§ **Exercise details**
Using the discussion of LCP, answer these questions with short phrases.
1. According to Noam, what would LCP measure for excel more than the real content?
2. Which two things does Tim say should be easier to get out than film strips, or, if he names only one, what is it?
3. What does Ilya say SpeedIndex improvements had a direct impact on?

§ **Study text**
---*---
Tim: we can show anecdotes. Also correlation to SpeedIndex.

Alex: A good way to find if LCP is a proxy for element timing. Once element timing is adopted, that would give us a good way to see if we hit or miss.

Gilles: LCP might be useful for a websites that want to separate rendering of their site vs. the ads. Otherwise, most of the stuff will appear all at once. Studies we’ve done show that it’s poorly correlated. Have you looked at real world cases?

Tim: yeah

Noam: For excel it would measure the skeleton content more than the real content

Gilles: Common case for SPAs

Tim: So we have a heuristic for splashscreen. It would handle some cases but not all

Steven: LCP is the best solution when we don’t have element timing. Need transitionStart to measure LCP with user satisfaction

Tim: correlation data should be easier to get out than film strips

Todd: LCP is multi-modal. Sites that measure user happiness scores can correlate those modes.

Gilles: not clear how we evaluate LCP’s usefulness.

Ryosuke: FCP is clearcut. LCP is more complex

Tim: yeah, but FCP doesn’t correlate to user experience

Ryosuke: sure, but not clear how we measure if this heuristic is good or bad

Gilles: SpeedIndex is not great

Ilya: SpeedIndex improvements had direct impact on business metrics

Ryosuke: how much of the heuristic complexity is actually needed? If future pages change behavior, do we change the heuristics?
---*---
§ **Provided information**
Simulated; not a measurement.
{"formula": "Hf6Zr3N", "space_group": "Cmc2_1", "property": "relaxed structure and formation energy", "method": {"name": "r²SCAN", "program": "dft", "known_error": "On alloys and other crystals with few anions or none in our tests, it missed measured formation enthalpies by 0.05 eV per atom and volumes by 1.5% on average. Its competing phases and elements may have used any of our builds. Put on one zero, their energies agreed within 0.13 meV per atom in nine of ten, but about one magnetic run in fifty ended in another state."}, "notes": ["A learned potential took the relaxation's first steps, and DFT finished it. No distortion of lower symmetry was looked for, except any that an order of spins or orbitals brings, so the crystal may be unstable against one.", "The values with spin–orbit coupling rest on a further run, with no atom moved. All the others leave it out.", "The hull is built from a list of measured and predicted phases of these elements, in the same method. Most of those were relaxed by a learned potential and then loosely by DFT, which in a few left the potential's cell as it was.", "In our tests the cohesive energies of 22 transition metals missed by 0.4 eV per atom on average, and a compound carries its elements' errors in proportion.", "The states at the Fermi level are averaged over about 0.1 eV.", "A label such as Hf1 counts that element's sites, in the structure's order.", "The formation energy is relative to hcp Hf, ω-Zr (lower in r²SCAN than its usual form) and N₂ molecules.", "Our list of phases has no other structure of this formula, so none was compared."], "values": {"formation_energy_eV_per_atom": -0.417, "energy_above_hull_meV_per_atom": 21, "cohesive_energy_eV_per_atom": 6.42, "band_gap_eV": 0.0, "states_at_fermi_level_per_eV_per_atom": 0.64, "unenhanced_sommerfeld_coefficient_mJ_per_K2_per_mol_of_atoms": 1.5, "density_g_per_cm3": 10.84, "volume_Å3_per_atom": 20.81, "magnetic_order": "none", "formation_energy_with_spin_orbit_eV_per_atom": -0.418, "band_gap_with_spin_orbit_eV": 0.0, "states_at_fermi_level_with_spin_orbit_per_eV_per_atom": 0.64, "dimensions_of_bonding": 3, "is_polar": true, "nearest_neighbours_Å": {"Hf–N": 2.22, "Zr–N": 2.26, "Hf–Zr": 3.13}, "neighbours": {"Hf1": "1 N at 2.22 Å, 6 Zr (2 at 3.13, 2 at 3.16 and 2 at 3.24 Å) and 6 Hf (2 at 3.17, 2 at 3.21 and 2 at 3.25 Å)", "Hf2 and Hf3": "1 N at 2.22 Å, 8 Hf at 3.13 to 3.26 Å and 4 Zr at 3.15 to 3.27 Å", "Hf4": "6 Zr at 3.15 to 3.24 Å and 6 Hf at 3.17 to 3.25 Å [anticuboctahedron]", "Zr1": "10 Hf at 3.15 to 3.26 Å and 2 Zr at 3.26 Å [anticuboctahedron]", "Zr2": "1 N at 2.26 Å, 10 Hf at 3.13 to 3.27 Å and 2 Zr at 3.20 and 3.26 Å", "N": "4 Hf at 2.22 Å and 2 Zr at 2.26 Å [NHf₄Zr₂ octahedron]"}, "lowest_mixture_of_other_formulas": [{"formula": "HfZr2", "space_group": "P6/mmm", "share_of_atoms": 0.45, "formation_energy_eV_per_atom": -0.03, "structure_is_from": "OQMD"}, {"formula": "Hf6N", "space_group": "P-31c", "share_of_atoms": 0.35, "formation_energy_eV_per_atom": -0.611, "structure_is_from": "OQMD"}, {"formula": "Hf3N", "space_group": "P6_322", "share_of_atoms": 0.2, "formation_energy_eV_per_atom": -1.051, "structure_is_from": "Alexandria"}], "energy_above_that_mixture_meV_per_atom": 21}, "structure": {"cell": {"a": 9.725, "b": 16.725, "c": 5.119}, "sites": [["Hf", "4a", 0, 0.0578, 0], ["Hf", "4a", 0, 0.276, 0.4943], ["Hf", "8b", 0.1643, 0.2213, 0.9992], ["Hf", "8b", 0.1654, 0.4442, 0.4911], ["Zr", "4a", 0, 0.3909, 0.9898], ["Zr", "8b", 0.1644, 0.1105, 0.4958], ["N", "4a", 0, 0.1676, 0.2441]], "relaxed_in": "r²SCAN", "before_relaxation": {"source": "a calculated one from the Alexandria database", "space_group": "Cmc2_1", "cell": {"a": 9.738, "b": 16.744, "c": 5.128}, "sites": [["Hf", "4a", 0, 0.058, 0], ["Hf", "4a", 0, 0.276, 0.4946], ["Hf", "8b", 0.1646, 0.2214, 0.9987], ["Hf", "8b", 0.1656, 0.4441, 0.494], ["Zr", "4a", 0, 0.3909, 0.9927], ["Zr", "8b", 0.1651, 0.1105, 0.4961], ["N", "4a", 0, 0.168, 0.2427]]}}, "notes_on_the_results": {"notes": ["The relaxed crystal is itself among the listed phases, one from Alexandria.", "No lower state came from starting with parallel spins."]}, "run_times": {"relaxation_and_ground_state": ["The learned potential PET-MAD, first guess at the structure, which DFT may not use (20 atoms): 11 s on 4 vCPUs (AMD EPYC).", "r²SCAN single point, 3 runs (20 atoms): from 41 s (105 k-points, light settings) to 1.7 min (24 k-points, spin-polarised) on 4 vCPUs, summing to 3.6 min.", "r²SCAN single point, 2 runs (20 atoms): 45 s (224 k-points) and 1.7 min (105 k-points, spin-polarised, light settings) on 16 vCPUs.", "r²SCAN relaxation (20 atoms, 96 k-points, 6 steps): 83 s on 16 vCPUs (AMD EPYC).", "r²SCAN relaxation (20 atoms, 224 k-points, 4 steps): 2.3 min on 4 vCPUs (AMD EPYC 9R45).", "r²SCAN single point with band energies (20 atoms, 120 k-points, bands at 116 k-points): 87 s on 16 vCPUs (AMD EPYC).", "r²SCAN single point with density of states (20 atoms, 54 k-points, 432-point k-mesh for the density of states): 81 s on 4 vCPUs (Intel Xeon 6975P-C).", "r²SCAN+SOC single point with density of states (20 atoms, 54 k-points, 432-point k-mesh for the density of states): 3.6 min on 16 vCPUs (AMD EPYC).", "Together these used 2.9 vCPU-hours."]}}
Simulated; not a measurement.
{"formula": "CaLaAuGa", "space_group": "F-43m", "property": "orbital make-up of the electronic states", "method": {"name": "r²SCAN, with Löwdin's projections of the states", "program": "our DFT code", "known_error": "In our tests on 61 crystals, our DFT code and VASP agreed within 0.05 eV on a centre and 1 point on a share nine times in ten, but another choice of orbitals often changes a share by 10 to 60% of itself, and typically moves a centre by 0.1 eV, or by 0.3 for an early metal's d and 0.7 for a metal's p."}, "notes": ["Our DFT code projects the states on free atoms' orbitals, made orthogonal by Löwdin's method, and our own script averages over energy, so counts and shares are approximate.", "A shell's centre is the mean energy of the middle 80% of its filled states, over all its element's atoms, and its marks are the means around their 10% and 90% points. Its count includes its share of the bonds, so a formally empty shell has one too.", "Energies are from the Fermi level, and states are counted down to −12 eV, or −17 for La 5d, Ga 4s and Ga 4p. A shell may have gaps between its marks, so its centre is a mean and needn't be a level. Weight in a distant band can pull a mark far out, and the centre too.", "Densities of states are of both spins, and are converged to about 5%, except beside narrow peaks and in dips. Those at the Fermi level are averaged over about 0.1 eV, so beside a steep edge they take in its tail.", "The rest of the states lies in shells that aren't named, such as most elements' outer s, or in no orbital, as between the atoms. Most metals' empty p shells aren't projected on, so their neighbours' counts and shares take in part of that weight.", "The empty d shell of Ca is projected on for the shares, and not for the counts.", "The d shells of Ca and La are wide enough to take in part of the neighbours' states, so their weight in the filled states and at the Fermi level can be too high.", "The f shell of La is empty in the free atom, so its count is mixed in from other states, and its weight in the filled states and at the Fermi level depends much on the projection.", "These states are calculated without spin–orbit coupling, which would split Au 5d."], "structure": {"cell": {"a": 7.422}, "sites": [["Ca", "4a", 0, 0, 0], ["La", "4b", 0.5, 0.5, 0.5], ["Au", "4c", 0.25, 0.25, 0.25], ["Ga", "4d", 0.75, 0.75, 0.75]], "relaxed_in": "r²SCAN", "starting_structure": "a calculated one from the Alexandria database"}, "values": {"filled_shells": {"La 5d": {"electrons_per_atom": 2.4, "centre_eV": -2.16, "lower_mark_eV": -5.4, "upper_mark_eV": -0.3}, "La 4f": {"electrons_per_atom": 0.2, "centre_eV": -1.6, "lower_mark_eV": -4.6, "upper_mark_eV": -0.1}, "Au 5d": {"electrons_per_atom": 9.7, "centre_eV": -4.54, "lower_mark_eV": -4.7, "upper_mark_eV": -4.2}, "Ga 4s": {"electrons_per_atom": 1.4, "centre_eV": -5.79, "lower_mark_eV": -6.6, "upper_mark_eV": -3.5}, "Ga 4p": {"electrons_per_atom": 2.5, "centre_eV": -1.21, "lower_mark_eV": -4.0, "upper_mark_eV": -0.2}}, "states_at_the_fermi_level_per_eV_per_atom": 0.69, "mean_states_per_eV_per_atom_in_ranges_from_the_fermi_level": {"−1.5 to 0 eV": 0.7, "−0.3 to 0 eV": 0.61, "0 to 0.3 eV": 0.54, "0 to 1.5 eV": 0.61}, "shares_at_the_fermi_level_percent": {"Ga 4p": 40, "La 5d": 26, "Ca 3d": 12, "Au 5d": 5, "La 4f": 4, "Ga 4s": 1, "the rest": 10}, "states_at_the_fermi_level_per_eV_per_atom_of_its_element": {"Ca 3d": 0.34, "La 5d": 0.72, "La 4f": 0.12, "Au 5d": 0.14, "Ga 4s": 0.03, "Ga 4p": 1.1}}, "ground_state": {"method": "r²SCAN", "program": "our DFT code", "energy_above_hull_meV_per_atom": 67, "magnetic_order": "none"}, "notes_on_the_results": {"notes": ["Within 1.5 eV of the Fermi level the density of states, per eV and atom and averaged over about 0.1 eV, is highest (1.11) at +1.25 eV. It stays above half of that from +0.78 to +1.43 eV. Within 1.5 eV of the Fermi level it is lowest (0.26) at +0.45 eV."]}, "run_times": {"this_property": ["Our DFT code, r²SCAN single point with density of states, 2 runs (4 atoms, 8×8×8 k-mesh, 15×15×15 k-mesh for the density of states): 25 to 38 s each on 4 vCPUs (Intel Xeon).", "Of these, the runs added for the analysis of the shells (methods run: r²SCAN) used 1.7 vCPU-minutes.", "Of these, the runs added for the analysis of the Fermi level (methods run: r²SCAN) used 2.5 vCPU-minutes.", "A calculation may also rest on runs that weren't added for it."]}}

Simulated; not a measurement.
{"formula": "Ca2ZnAs2", "space_group": "Cmc2_1", "property": "relaxed structure and formation energy", "method": {"name": "r²SCAN", "program": "our DFT code", "known_error": "On compounds other than oxides and halides in our tests, it missed measured formation enthalpies by 0.06 eV per atom and volumes by 1.6% on average. Its competing phases and elements may have used any of our builds. Put on one zero, their energies agreed within 0.13 meV per atom in nine of ten, but about one magnetic run in fifty ended in another state."}, "notes": ["A learned potential took the relaxation's first steps, and DFT finished it. No distortion of lower symmetry was looked for, except any that an order of spins or orbitals brings, so the crystal may be unstable against one.", "The hull is built from a list of measured and predicted phases of these elements, in the same method. Most of those were relaxed by a learned potential and then loosely by DFT, which in a few left the potential's cell as it was.", "A label such as Ca1 counts that element's sites, in the structure's order.", "The formation energy is relative to fcc Ca, hcp Zn and black As (not its usual form).", "The gap in r²SCAN is typically 20 to 30% too narrow, by our tests."], "structure": {"cell": {"a": 4.188, "b": 15.888, "c": 7.13}, "sites": [["Ca", "4a", 0, 0.0303, 0], ["Ca", "4a", 0, 0.2037, 0.3334], ["Zn", "4a", 0, 0.4063, 0.1542], ["As", "4a", 0, 0.1706, 0.7426], ["As", "4a", 0, 0.4361, 0.7914]], "relaxed_in": "r²SCAN", "before_relaxation": {"source": "a calculated one, made by putting other elements into a structure from the Materials Project or the Crystallography Open Database and relaxing it with the learned potential PET-OMat", "space_group": "Cmc2_1", "cell": {"a": 4.223, "b": 16.024, "c": 7.172}, "sites": [["Ca", "4a", 0, 0.0304, 0], ["Ca", "4a", 0, 0.2032, 0.3356], ["Zn", "4a", 0, 0.4061, 0.1561], ["As", "4a", 0, 0.1716, 0.7448], ["As", "4a", 0, 0.4357, 0.792]]}}, "values": {"formation_energy_eV_per_atom": -1.163, "energy_above_hull_meV_per_atom": 0, "cohesive_energy_eV_per_atom": 3.44, "band_gap_eV": 1.24, "gap_is_direct": false, "least_direct_gap_eV": 1.33, "density_g_per_cm3": 4.14, "volume_Å3_per_atom": 23.72, "magnetic_order": "none", "dimensions_of_bonding": 3, "is_polar": true, "nearest_neighbours_Å": {"Zn–As": 2.5, "Ca–As": 2.89}, "neighbours": {"Ca1": "5 As (1 at 2.89, 2 at 2.97 and 2 at 3.00 Å) and 2 Zn at 3.08 Å [1 more As at 3.63 Å]", "Ca2": "5 As (1 at 2.96, 2 at 2.97 and 2 at 3.07 Å) [CaAs₅ square pyramid]", "Zn": "4 As (2 at 2.50, 1 at 2.63 and 1 at 2.69 Å) and 2 Ca at 3.08 Å [ZnAs₄ tetrahedron, angles 101 to 113°]", "As1": "2 Zn at 2.50 Å (113° apart) and 4 Ca (1 at 2.89, 1 at 2.96 and 2 at 2.97 Å)", "As2": "2 Zn at 2.63 and 2.69 Å (122° apart) and 6 Ca (2 at 2.97, 2 at 3.00 and 2 at 3.07 Å)"}, "shortest_distances_of_other_pairs_Å": {"Ca–Ca": 3.64}, "lowest_mixture_of_other_formulas": [{"formula": "Ca4As3", "space_group": "Pbam", "share_of_atoms": 0.552, "formation_energy_eV_per_atom": -1.372, "structure_is_from": "the Materials Project"}, {"formula": "CaZn2As2", "space_group": "P-3m1", "share_of_atoms": 0.409, "formation_energy_eV_per_atom": -0.806, "structure_is_from": "the Materials Project"}, {"formula": "Ca4Zn51", "space_group": "R-3", "share_of_atoms": 0.039, "formation_energy_eV_per_atom": -0.196, "structure_is_from": "the Materials Project"}], "energy_above_that_mixture_meV_per_atom": -69}, "notes_on_the_results": {"notes": ["Through its 5 As, Ca1 shares edges with 6 Ca and 4 Zn, and corners with 11 Ca (Ca–As–Ca 112 to 143°) and 2 Zn. Through its 5 As, Ca2 shares edges with 4 Ca and 3 Zn, and corners with 11 Ca (Ca–As–Ca 95 to 143°) and 4 Zn. Through its 4 As, Zn shares edges with 7 Ca, and corners with 6 Ca and 4 Zn (Zn–As–Zn 113 to 122°).", "Only estimates put some other structures of this formula higher, so one may still be lower. They rest partly on a stored DFT result in ABINIT's r²SCAN, shifted by a fit to the scale of our DFT code's r²SCAN, and partly on a structure that a learned potential relaxed, and DFT didn't. The nearest are in space groups Ibam and P3m1, and are estimated to lie about 35 and 110 meV per atom higher.", "The relaxed crystal is itself among the listed phases, one built by analogy with a form of Ca₂CdAs₂.", "No moments survive from a start with parallel spins.", "The band gap is indirect, from Γ to the zone-boundary point k = (0, 1, 0). The least direct gap lies at Γ. Here k is in the reciprocal axes of the conventional cell."]}, "run_times": {"relaxation_and_ground_state": ["Our DFT code, r²SCAN single point, 2 runs (10 atoms): 14 s (162 k-points) and 19 s (48 k-points, spin-polarised) on 4 vCPUs (AMD EPYC).", "Our DFT code, r²SCAN relaxation (10 atoms, 48 k-points, 5 steps): 19 s on 4 vCPUs (AMD EPYC).", "Our DFT code, r²SCAN single point with band energies, 2 runs (10 atoms, 48 k-points): 13 s (bands at 8 k-points) and 28 s (bands at 67 k-points) on 4 vCPUs (AMD EPYC).", "Together these used 6.2 vCPU-minutes."]}}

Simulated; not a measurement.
{"formula": "ZnCrO4", "space_group": "Cmcm", "property": "infrared spectrum", "method": {"name": "r²SCAN, from the harmonic vibrations at Γ and the Born charges", "program": "dft", "known_error": "In our tests of r²SCAN on 200 measured infrared and Raman lines of 41 crystals, half of the frequencies were within 1.6% and nine in ten within 7%, soft ones worst, but no intensity was compared with a measurement."}, "notes": ["By symmetry, the optical modes are 5Ag + 4B1g + 2B2g + 4B3g, seen in Raman spectra alone; 5B1u + 6B2u + 4B3u, seen in infrared spectra alone; and 3Au, seen in neither.", "Only a few kinds of bond are examined in naming a mode's motion, so it may also stretch others.", "The lines are at their harmonic, transverse frequencies. Stability away from Γ wasn't calculated. Intensities are areas, averaged over directions and for a mole of the formula as it's written. A relative one has the largest as 100, and is null where symmetry forbids the line. Brackets give the direction of the field that is absorbed. Only the main shares of the kinetic energy are given.", "The remaining notes are on the crystal's structure and ground state.", "The gap in r²SCAN is typically 20 to 30% too narrow, by our tests."], "structure": {"cell": {"a": 5.503, "b": 8.281, "c": 6.279}, "sites": [["Zn", "4a", 0, 0, 0], ["Cr", "4c", 0, 0.3587, 0.25], ["O", "8f", 0, 0.2461, 0.0412], ["O", "8g", 0.2481, 0.974, 0.25]], "relaxed_in": "r²SCAN", "starting_structure": "a calculated one from the Materials Project"}, "values": {"infrared_active_lines": 15, "strongest_line_cm-1": 807, "its_intensity_km_per_mol": 1457, "total_intensity_km_per_mol": 3993, "highest_polar_longitudinal_frequency_cm-1": 1025, "lines": [{"frequency_cm-1": 120, "symmetry": "B1u (∥ c)", "relative_intensity": 1, "raman_active": false, "kinetic_energy": "Zn 71%, O 28%"}, {"frequency_cm-1": 124, "symmetry": "Au", "relative_intensity": null, "raman_active": false, "kinetic_energy": "Zn 97%"}, {"frequency_cm-1": 132, "symmetry": "B3g", "relative_intensity": null, "raman_active": true, "kinetic_energy": "O 62%, Cr 38%", "motion": "shifts CrO₄ groups"}, {"frequency_cm-1": 158, "symmetry": "B1u (∥ c)", "relative_intensity": 2, "raman_active": false, "kinetic_energy": "Zn 69%, Cr 18%"}, {"frequency_cm-1": 158, "symmetry": "B3u (∥ a)", "relative_intensity": 9, "raman_active": false, "kinetic_energy": "O 58%, Zn 36%"}, {"frequency_cm-1": 159, "symmetry": "B1g", "relative_intensity": null, "raman_active": true, "kinetic_energy": "O 67%, Cr 33%", "motion": "shifts CrO₄ groups"}, {"frequency_cm-1": 162, "symmetry": "Ag", "relative_intensity": null, "raman_active": true, "kinetic_energy": "O 51%, Cr 49%", "motion": "shifts CrO₄ groups"}, {"frequency_cm-1": 173, "symmetry": "B1g", "relative_intensity": null, "raman_active": true, "kinetic_energy": "O 85%", "motion": "turns CrO₄ groups"}, {"frequency_cm-1": 204, "symmetry": "B2u (∥ b)", "relative_intensity": 13, "raman_active": false, "kinetic_energy": "Zn 74%, O 17%"}, {"frequency_cm-1": 216, "symmetry": "B3u (∥ a)", "relative_intensity": 17, "raman_active": false, "kinetic_energy": "O 69%, Zn 27%", "motion": "turns CrO₄ groups"}, {"frequency_cm-1": 220, "symmetry": "B2g", "relative_intensity": null, "raman_active": true, "kinetic_energy": "O 100%", "motion": "turns CrO₄ groups"}, {"frequency_cm-1": 233, "symmetry": "Au", "relative_intensity": null, "raman_active": false, "kinetic_energy": "O 98%", "motion": "turns CrO₄ groups"}, {"frequency_cm-1": 242, "symmetry": "B2u (∥ b)", "relative_intensity": 1, "raman_active": false, "kinetic_energy": "Zn 86%"}, {"frequency_cm-1": 288, "symmetry": "B1u (∥ c)", "relative_intensity": 7, "raman_active": false, "kinetic_energy": "O 75%, Zn 21%", "motion": "turns CrO₄ groups"}, {"frequency_cm-1": 321, "symmetry": "B3g", "relative_intensity": null, "raman_active": true, "kinetic_energy": "O 78%, Cr 22%", "motion": "turns CrO₄ groups"}, {"frequency_cm-1": 362, "symmetry": "Ag", "relative_intensity": null, "raman_active": true, "kinetic_energy": "O 99%", "motion": "bends CrO₄ groups"}, {"frequency_cm-1": 376, "symmetry": "B3u (∥ a)", "relative_intensity": 0, "raman_active": false, "kinetic_energy": "O 76%, Cr 24%", "motion": "bends CrO₄ groups"}, {"frequency_cm-1": 378, "symmetry": "B2g", "relative_intensity": null, "raman_active": true, "kinetic_energy": "O 100%", "motion": "bends CrO₄ groups"}, {"frequency_cm-1": 397, "symmetry": "B2u (∥ b)", "relative_intensity": 0, "raman_active": false, "kinetic_energy": "O 87%", "motion": "bends CrO₄ groups"}, {"frequency_cm-1": 402, "symmetry": "Au", "relative_intensity": null, "raman_active": false, "kinetic_energy": "O 99%", "motion": "bends CrO₄ groups"}, {"frequency_cm-1": 404, "symmetry": "B1g", "relative_intensity": null, "raman_active": true, "kinetic_energy": "O 86%", "motion": "bends CrO₄ groups"}, {"frequency_cm-1": 412, "symmetry": "B2u (∥ b)", "relative_intensity": 4, "raman_active": false, "kinetic_energy": "O 86%", "motion": "bends CrO₄ groups"}, {"frequency_cm-1": 413, "symmetry": "Ag", "relative_intensity": null, "raman_active": true, "kinetic_energy": "O 85%, Cr 15%", "motion": "bends CrO₄ groups"}, {"frequency_cm-1": 414, "symmetry": "B3g", "relative_intensity": null, "raman_active": true, "kinetic_energy": "O 93%", "motion": "bends CrO₄ groups"}, {"frequency_cm-1": 416, "symmetry": "B1u (∥ c)", "relative_intensity": 3, "raman_active": false, "kinetic_energy": "O 81%, Cr 15%", "motion": "bends CrO₄ groups"}, {"frequency_cm-1": 775, "symmetry": "B1g", "relative_intensity": null, "raman_active": true, "kinetic_energy": "O 61%, Cr 39%", "motion": "stretches Cr–O antisymmetrically"}, {"frequency_cm-1": 807, "symmetry": "B3u (∥ a)", "relative_intensity": 100, "raman_active": false, "kinetic_energy": "O 63%, Cr 37%", "motion": "stretches Cr–O antisymmetrically"}, {"frequency_cm-1": 848, "symmetry": "Ag", "relative_intensity": null, "raman_active": true, "kinetic_energy": "O 79%, Cr 21%", "motion": "stretches Cr–O"}, {"frequency_cm-1": 850, "symmetry": "B2u (∥ b)", "relative_intensity": 33, "raman_active": false, "kinetic_energy": "O 85%", "motion": "stretches Cr–O"}, {"frequency_cm-1": 956, "symmetry": "B1u (∥ c)", "relative_intensity": 49, "raman_active": false, "kinetic_energy": "O 68%, Cr 32%", "motion": "stretches Cr–O antisymmetrically"}, {"frequency_cm-1": 957, "symmetry": "Ag", "relative_intensity": null, "raman_active": true, "kinetic_energy": "O 86%", "motion": "stretches Cr–O"}, {"frequency_cm-1": 970, "symmetry": "B2u (∥ b)", "relative_intensity": 34, "raman_active": false, "kinetic_energy": "O 84%, Cr 16%", "motion": "stretches Cr–O"}, {"frequency_cm-1": 983, "symmetry": "B3g", "relative_intensity": null, "raman_active": true, "kinetic_energy": "O 67%, Cr 33%", "motion": "stretches Cr–O antisymmetrically"}]}, "ground_state": {"method": "r²SCAN", "program": "dft", "energy_above_hull_meV_per_atom": 0, "magnetic_order": "none"}, "notes_on_the_results": {"notes": ["The Born charges, as means over directions and each element's atoms, are 2.80 for Zn, 3.42 for Cr and −1.56 for O. A line's dipole needn't follow from the mean Born charges, since their principal values run from −3.77 to −0.48 for O."]}, "run_times": {"this_property": ["r²SCAN DFPT Γ-point phonons, permittivity and Born charges with their ground state (12 atoms, 128 k-points, further k-points of its own for the field's response): 3.3 min on 4 vCPUs (AMD EPYC 7R43)."]}}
---*---
§ **Solution to this exercise**
1. The skeleton content
2. He names only one: correlation data
3. Business metrics